A year and a half after the first pitch at SunTrust Park, Cobb has yet to account for tens of millions of dollars in stadium construction work and officials haven’t independently confirmed a final price tag on the county’s largest, most controversial public works project.
The seeming lack of interest in tracking the true cost of a county-owned asset built with massive public investment reflects what some see as a lack of basic oversight by Cobb officials.
The Braves, who managed the stadium construction, say at $684 million, the ballpark exceeded its budget, with the team covering more than its share. But Cobb only has invoices covering $536 million, meaning there are roughly $148 million in construction costs for which Cobb officials have not reviewed receipts.
“We have invoices for all work that was the county’s responsibility to pay for,” the county said in a statement.
Determining the stadium’s final cost and the percentage paid by the county and the Braves is vital to understanding taxpayers’ role in a project touted as a win-win partnership when officials announced it five years ago.
The contract inked with the Braves stipulates that if the project came under budget, the savings may be applied toward “mutually agreed upon” stadium improvements or a capital maintenance fund — both expenses that taxpayers must help cover.
The lack of a clear accounting means the county is at a disadvantage to verify if there were any savings and hampers public scrutiny of what the Braves claimed as a stadium expense.
Cobb Chairman Mike Boyce said the remaining invoices don’t matter because Cobb’s contribution to the stadium is fixed and it won’t change, regardless of the final tally for construction.
In 2016, Boyce rode a wave of voter discontent over the stadium deal to defeat former chairman Tim Lee.
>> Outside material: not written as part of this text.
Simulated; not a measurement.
{"formula": "Ti", "space_group": "P6_3/mmc", "property": "the elastic constants, and the bulk, shear and Young's moduli", "method": {"name": "small strains, starting from the crystal as relaxed in LDA", "program": "our DFT code", "run_in": "LDA", "as_run": ["Our DFT code strained the relaxed crystal, in LDA."], "in_general": "The cell is strained slightly along each independent direction, its atoms are relaxed, and the elastic constants are read from the stresses, in the ground state's own method and magnetic order. The moduli are Hill's means for a dense polycrystal at 0 K. They say how a perfect crystal gives at first, and nothing of when it yields or breaks. Our DFT code, VASP or ABINIT gives the forces and stresses, and our own scripts fit the constants to them. Outside our DFT code they also relax the atoms, and they correct VASP's stress for its cutoff."}, "notes": ["Our DFT code strained the relaxed crystal, in LDA."], "structure": {"cell": {"a": 2.864, "c": 4.534}, "sites": [["Ti", "2c", "1/3", "2/3", 0.25]], "relaxed_in": "LDA", "starting_structure": "a measured one from the Crystallography Open Database"}, "values": {"bulk_modulus_in_GPa": 127, "shear_modulus_in_GPa": 44, "Young's_modulus_in_GPa": 118}, "notes_on_the_results": {"notes": ["Elastic constants in GPa (atoms relaxed under strains of about 2%, x along a and y in the plane of a and b): C₁₁ = 189, C₁₂ = 94.4, C₁₃ = 92.8, C₃₃ = 205, C₄₄ = 36.6.", "A polycrystal, by Hill's mean: bulk modulus 127 GPa, shear modulus 43.8 GPa, Young's modulus 118 GPa, Poisson's ratio 0.35."]}, "run_times": {"this_calculation": ["Our DFT code, LDA relaxation in a fixed cell for the elastic constants, 2 runs (2 atoms, 14,112 k-points, 1 step): 3 to 4 s each on 4 vCPUs (AMD EPYC).", "Our DFT code, LDA relaxation in a fixed cell for the elastic constants, 2 runs (2 atoms, 14,112 k-points): 19 s (4 steps) and 31 s (3 steps) on 16 vCPUs.", "Together these used 14 vCPU-minutes."]}}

Part of his platform was a call for greater transparency with regards the ballpark. Boyce now dismisses concerns over the county’s book-keeping, saying he has no leverage anyway to compel the Braves to provide more documentation.
A provision in the contract allows either side to audit the project.
“We’ve paid our bills,” Boyce said. “Both sides are now in agreement that we have fulfilled all our obligations.”
Ongoing costs at SunTrust Park and who pays for them are hardly a settled matter. In September, the county and the Braves resolved a legal dispute over $1.5 million in sewer infrastructure. Previously, the Braves successfully argued that certain road improvements around the ballpark did not count toward the county's $14 million stadium transportation obligation, forcing Cobb to dip into its water fund to reimburse the team.
No ‘pointed questions’
In statements to the public as recently as this year, Braves and county officials have consistently emphasized that the team was paying the lion’s share of the ballpark construction, budgeted at $672 million.
Those figures were always potentially misleading. In fact, the development agreement the county signed in May 2014 put the stadium budget at $622 million, with the Braves kicking in another $50 million in “discretionary” funds if they wanted.
Public funds accounted for $392 million of the up-front costs, in addition to $35 million in capital maintenance over 30 years. The Braves were obligated to pay at least $230 million in construction costs on the front end, and will reimburse Cobb an estimated $92 million through rent payments over the next three decades. The team was also responsible for any cost overruns.
But the Braves were in control of much of the planning and construction, placing the onus on the county to watch-dog the actual costs.
Commissioner Lisa Cupid, who has been a consistent skeptic of the Braves deal, said there is little appetite on the board to damage the relationship with the team by asking “pointed questions.”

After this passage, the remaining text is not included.